Today, while America opened its embassy in Jerusalem, the riots on the Israel-Gaza border, which have been going on for weeks, continued and escalated. Ira Stoll corrects those who have misread the former event as the cause of the latter, and draws some more significant conclusions:
Arab or Islamist violence has been remarkably consistent for nearly a century. Nearly 70 Jews were killed in the 1929 Hebron riots. Palestinian terrorists killed eleven Israeli athletes at the Munich Olympics in 1972. Another 25 Israelis were killed by Palestinian terrorists in the Ma’alot massacre in 1974. The 1990s and 2000s saw a series of Palestinian suicide attacks on Israeli passenger buses, at the Dolphinarium disco, at the Sbarro restaurant.

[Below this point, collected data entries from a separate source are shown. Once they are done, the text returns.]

{"compound": "bare Cu(111)", "system": "reaction SiH3(NiPr2) → C6H16NSi* + H* (by C-H scission; SiH3(NiPr2) = (diisopropylamino)silane) at a full inhibitor layer of butanethiol (bound by BuSH → C4H9S* + ½ H2; 6.1 per nm²), less one molecule per cell,, 1.48 nm² cell, gas at 10 Pa", "method": "transition-state theory on r2SCAN+rVV10", "remark": "not checked against measurements; a by-product's leaving isn't counted; assumes that the H is carried off; other bonds change too; with estimated vibrations", "log10 of the net turnover frequency in s⁻¹ at 150 °C, neglecting competing reactions": -27.3, "log10 of the net turnover frequency in s⁻¹ at 250 °C, neglecting competing reactions": -22.3, "log10 of the net turnover frequency in s⁻¹ at 350 °C, neglecting competing reactions": -18.9}
{"compound": "clean (100) surface of TiN", "system": "reaction [C4H12NSi]* + Hf(NMe2)4 → NMe2* + [C4H12NSi]Hf(NMe2)3* (Hf(NMe2)4 = tetrakis(dimethylamido)hafnium) at a full inhibitor layer of bis(dimethylamino)dimethylsilane (bound by SiMe2(NMe2)2 → SiC4H12N* + C2H6N*; 1.1 per nm²), surface cell area 1.78 nm², p = 10 Pa", "method": "transition-state theory on optB88-vdW//r2SCAN+rVV10", "remark": "not checked against measurements; a higher saddle may lie on the way; an unconfirmed saddle; other bonds change too; the product can fall back, so it assumes a further step that takes 1 s; with estimated vibrations", "log10 of the net turnover frequency in s⁻¹ at 150 °C, neglecting competing reactions": -29.0, "log10 of the net turnover frequency in s⁻¹ at 250 °C, neglecting competing reactions": -27.4, "log10 of the net turnover frequency in s⁻¹ at 350 °C, neglecting competing reactions": -26.3}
Computed values

rock-salt TaC; r2SCAN meta-GGA; average DOS within approximately ±0.2 eV of the Fermi level: 0.304 states/eV per atom; average Fermi velocity: 9.945 10⁵ m/s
First-principles data

tetragonal CoGeMn2 (P4/mmm) | HSE06 (remark: doubtful: it relaxed to a cell whose proportions differ from the given one's by over 8%; without LO-TO splitting) | highest zone-center phonon 245 cm-1
monoclinic C2LiS2 (C2/m) | BLYP+D3 (remark: without LO-TO splitting) | highest zone-center phonon 1437 cm-1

DFT results

Task: estimate the G0W0 with the Bethe-Salpeter equation (from r²SCAN) result for CdZr(BO3)2 [No. 148].
Answer: lowest direct exciton energy (G0W0+BSE) 5.94 eV and calculated binding energy of the exciton associated with the optical gap 1.03 eV

Task: estimate the G0W0 with the Bethe-Salpeter equation (from r²SCAN) result for ThTeO5 [C2/c].
Answer: lowest direct exciton energy (G0W0+BSE) 4.26 eV and calculated binding energy of the exciton associated with the optical gap 0.56 eV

Computed values

- ZrCoP in P63/mmc: r2SCAN interband ε2 (3 eV) 8.4, interband ε2 (5 eV) 12
- La6CoIrPt2 in R3, no. 146: r2SCAN (remark: metallic, and in good metals electrons carry most of the heat) bulk over shear modulus 3.80, longitudinal sound speed 3.08 km/s, transverse sound speed 1.36 km/s, mean sound speed 1.54 km/s, Debye temperature 146 K, minimum lattice thermal conductivity 0.33 W/(m K)
- AgTe2 in Pnnm, no. 58: r2SCAN+rVV10 interband ε2 (3 eV) 6.5, interband ε2 (5 eV) 8.0
- ScZrPd in Cmcm, no. 63: r2SCAN plasma frequency 3.56 eV, rms Fermi velocity 3.64 ×10⁵ m/s, resistivity times mean free path 15.6 ×10⁻¹⁶ Ω m², lowest plasma frequency 1.90 eV, highest plasma frequency 4.40 eV, resistivity times mean free path along best axis 10.3 ×10⁻¹⁶ Ω m²
- L12 NbZn3 in Pm-3m: r2SCAN states at the Fermi level per eV per atom of its element (Nb 4d) 1.00, states at the Fermi level per eV per atom of its element (Zn 3d) 0.013
- ScMg8Pd6 in R-3, no. 148: r2SCAN states at the Fermi level per eV per atom of its element (Sc 3d) 0.71, states at the Fermi level per eV per atom of its element (Pd 4d) 0.10
- Ta3Mo2Fe in P4/mmm, no. 123: r2SCAN unscreened plasma energy of free electrons 4.78 eV, least unscreened plasma energy over polarisations 3.43 eV, lowest plasmon 22.67 eV, sunlight absorbed by an opaque piece 37 %, daylight through a 10 nm film 19 %, width of hyperbolic range 0.00 eV
- Sc3Ni2Ag in P4/mmm, no. 123: r2SCAN permittivity at 633 nm (ε1) -1.3, permittivity at 633 nm (ε2) 6.2
- RbIF2 in R-3m, no. 166: r2SCAN mean Bader charge (Rb) 0.92 e, mean Bader charge (I) 0.55 e, mean Bader charge (F) -0.74 e
- C15H24N2O4 in P1, no. 1: r2SCAN+rVV10 hole mass (at 3° from [110]) 3.7 m_e, hole mass (at 6° from [1−10]) 6.3 m_e
- Rb2TlIrO4 in I-4m2: r2SCAN mean Bader basin volume (Rb) 23.9 Å³, mean Bader basin volume (Tl) 27.3 Å³, mean Bader basin volume (Ir) 19.0 Å³, mean Bader basin volume (O) 15.2 Å³
- SrV(PO4)2 in P-1, no. 2: r2SCAN+U electron mass (at 3° from [110]) 21 m_e
- Yb3BiRu4O14 in R-3m, no. 166: r2SCAN formation energy -2.01 eV per atom
- Ba2AlSi in Amm2, no. 38: r2SCAN volume 34.8 Å³ per atom
- CrFe5 in C2/m: r2SCAN field gradient Vzz (Cr) 1.61 ×10²¹ V/m², field gradient's asymmetry (Cr) 0.55, quadrupole coupling size (Cr) 5.82 MHz, highest NQR line (Cr) 3.06 MHz
- Co2Ta11Se8 in Pnnm: r2SCAN formation energy -0.63 eV per atom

First-principles data

At the DFT-PBE level, Hf substituting for Sc in ScNiSi in Pnma (25% Hf) shows a DOS near EF (about ±0.4 eV) of 0.556 states/eV per atom. According to DFT-PBE, a (010)-oriented surface of orthorhombic LiBC5 in Amm2 (11.5 Å slab) has an average distance from each atom to its closest neighbor of 1.528 Å, a geometric slab thickness excluding atomic radii of 10.27 Å and a closest atom–atom distance of 1.252 Å.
First-principles data

titanium technetium nitride (TiTcN) [P4/mmm] by DFT-r2SCAN → magnetic moment 0.0 μB per atom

These attacks happen when Washington sides with Israel, as it has during the Trump administration, and when it tries to pressure Israel or mediate more even-handedly, as it did in other administrations. The attacks target America, as they did on September 11, 2001, and they target European capitals with foreign policies that are more tilted toward the Arabs. More than 190 were killed in the Madrid train bombings of 2004, more than 50 in the 2005 London transit bombings, hundreds more in the attacks in Paris and Brussels in 2015 and 2016. America’s embassy in Iran was seized in 1979 and Pan Am Flight 103 was downed in 1988. . . .
The Gaza violence is sad. Press coverage of it often notes that no Israelis have been killed in the clashes, as if it would somehow be better if the deaths were more evenly distributed. Yet if the choice is between deaths of Palestinian rioters in Gaza or civilians in New York, London, Madrid, Brussels, Paris, Jerusalem, or Tel Aviv, electorates and foreign-policy hands alike aren’t going to spend a lot of time agonizing. [And the] Gaza riots . . . make it clear that the primary Palestinian complaint isn’t about Israeli settlers or occupation—Israel withdrew its settlers from Gaza in 2005—but about Israel’s existence.